Verification

Verification is the most important concern in Michi — and an unsolved problem. Not unsolved in the sense that we have no answer, but in the sense that the answer keeps evolving. Here’s where we are.

The core finding

In the first experiment: 221 tests passed. Zero failures. Two bugs escaped. Both were caught by a human running the code for real, not by any automated test.

Both bugs were at integration boundaries — the seams between packages where one part of the system assumes something about another. The agent’s tests validated each piece in isolation. The failure existed in the space between pieces.

Dry-run is not verification. A dry-run flag that skips the real API call tests everything except the most important thing. The CLI scanner’s dry-run passed perfectly while the real submission would have failed on schema validation.

The five-layer strategy

Autonomous agent verification needs layers the agent doesn’t control:

Layer	What	Catches	Who writes
1. Unit tests	Fast, after every change	Logic errors, regressions	Agent
2. Integration tests	Real-ish deps (e.g., in-memory DB)	Operator conflicts, query bugs	Agent
3. Smoke tests	Real API call, real data store	Schema mismatches, validation gaps	Human (pre-written)
4. Holdout tests	Agent-invisible behavioral tests	Assumption errors, cross-package gaps	Human (pre-written)
5. Human verification	Manual testing, exploratory	UX issues, visual bugs, workflow gaps	Human

Layers 1-2 are the agent’s domain. Layer 5 is yours. Layers 3-4 are the gap. They’re verification that uses real systems and that the agent can’t game. A single real API call per milestone would have caught both escaped bugs immediately.

The full reference covers each layer in detail, including smoke test design and holdout test principles.

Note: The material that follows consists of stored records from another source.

Estimates, from a fitted model

Columns: ML-estimated volume per atom [Å³]; ML-estimated H_V [GPa]; ML-estimated thermal conductivity k [W/(m K)]
La2TmO4Br 18.13 3.79 2.85
Ba7Si11.98B0.02Ir12 20.7 7.6 13.6
LiLaS2O8 12.33 3.52 2.66
Ag2Se0.25S0.75O3 14.42 1.74 0.65
GdHPb3O6 (Pnma) 15.27 3.14 1.08
InP0.25Sb0.75 31.7 3.03 4.69
CdPtCl4 24.7 1.21 1.13
Ba6Li2Mn2Sb2O17 13.65 7.0 1.89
compound, theory, interfacial energy σ [J m-2]
CrB2 on SiGe(110), ML-DFT-r2SCAN, 1.4
ScIn₃ contact on GaSb(001), ML-DFT-r2SCAN, 0.3
W₂B contact on CdZnTe₂(001), ML-DFT-r2SCAN, 2.1
Hf₃Rh₅ contact on AlGaN₂(101̄0), ML-DFT-r2SCAN, 1.2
Within ML-r²SCAN+rVV10, Si0.54Al0.28Mg0.18O1.68 glass (remark: a learned potential made the glass) is found to have an energy of formation ΔEf of -3.03 eV/atom. Ga4Ru5Pd in I4/mmm, no. 139 was studied in ML-r²SCAN, where its shear modulus of elasticity equals 96 GPa. Migration of the O vacancy in CuLaMn2O6 in P4/mmm, no. 123 (path: the easiest) was studied in ML-r²SCAN+U on a learned potential's paths, where its migration barrier equals 0.76 eV. Within ML-HSE, a Na2PdS3(100) slab in P2_1/c, no. 14 (from the bulk band edges) is found to have a VBM depth below vacuum of 5.03 eV. Within ML-r²SCAN with HSE06 band edges, interstitial Sc in Ga3ScO6 in R-3 (in the growth that favours it most) (remark: further charges may be stable) is found to have a defect formation energy at mid-gap of 1.90 eV. 1L MoS2/Cr(100) was studied in ML-r²SCAN+rVV10 with HSE06 band edges (remark: this method failed a lab check), where its n-SBH equals 0.99 eV. Ce3AsS5Cl2 in Cc, no. 9 was studied in ML-r²SCAN, where its hole effective mass equals 38 mₑ. Within ML-r²SCAN+rVV10, La15Te20I2Br3 in P-1, no. 2 is found to have a hole effective mass of 1.44 mₑ.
IrMnSrSb2 (#127) | ML-r²SCAN | imaginary part of the dielectric constant due to interband transitions at 0.75 eV 20.4
Zr2CuSi (P42/nmc) | ML-r²SCAN | imaginary part of the dielectric constant due to interband transitions at 0.75 eV 46.7
WVAs4 (#35) | ML-r²SCAN+rVV10 | imaginary part of the dielectric constant due to interband transitions at 0.75 eV 16.3
ZrMoC2 (R-3m) | ML-r²SCAN | imaginary part of the dielectric constant due to interband transitions at 0.75 eV 44.4
SbMo4S8 (#216) | ML-r²SCAN | imaginary part of the dielectric constant due to interband transitions at 0.75 eV 3.69
Zr2BaAg (P4/mmm) | ML-r²SCAN | imaginary part of the dielectric constant due to interband transitions at 0.75 eV 38.8
ZnAg (#63) | ML-r²SCAN | imaginary part of the dielectric constant due to interband transitions at 0.75 eV 23.5
Ta2B20Mo3Pt9Rh6 (#160) | ML-r²SCAN | imaginary part of the dielectric constant due to interband transitions at 0.75 eV 35.7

Verification governs autonomy

This is a progressive relationship: stronger verification enables more autonomy, which enables more ambitious work, which demands stronger verification. You can only give the agent as much rope as your verification can catch.

“All tests pass” is necessary but not sufficient — the agent grades its own homework. Verification needs layers the agent didn’t author.

Co-designed scenarios

Verification isn’t a post-implementation check — it’s a planning artifact. During the planning phase, you and the agent co-design verification scenarios together:

Each scenario is a story about a user getting a benefit — not a feature checklist. “A user syncs their chats and finds them searchable” rather than “POST /api/chat returns 200.”
Scenarios are decomposed into Given-When-Then steps that the agent can execute.
Each is categorized by who can evaluate it:
- Level A: Agent runs autonomously — API calls, data checks, binary pass/fail
- Level B: Agent runs, but evaluation needs judgment — output quality, error message clarity
- Level C: Human evaluates — UX feel, visual design, workflow naturalness

The scenarios from the first experiment — where all five bugs were found by Level C testing (a human actually using the tool) — taught us that even when Level A coverage is thorough, Level C catches a different class of problem entirely.

More on the A/B/C framework and scenario testing methodology in the reference section.

Testability is infrastructure

Designing for testability isn’t polish — it’s what makes verification viable, which makes autonomy viable.

Concrete example: in a verification experiment on a web app, the agent spent significant time discovering how to target UI elements — seven identical “open menu” buttons, custom dropdowns that aren’t native HTML, items visible only when scrolled. Adding data-testid attributes to interactive elements would have eliminated that friction entirely.

If you can’t write a straightforward test for it, that’s a design signal — not a reason to skip the test.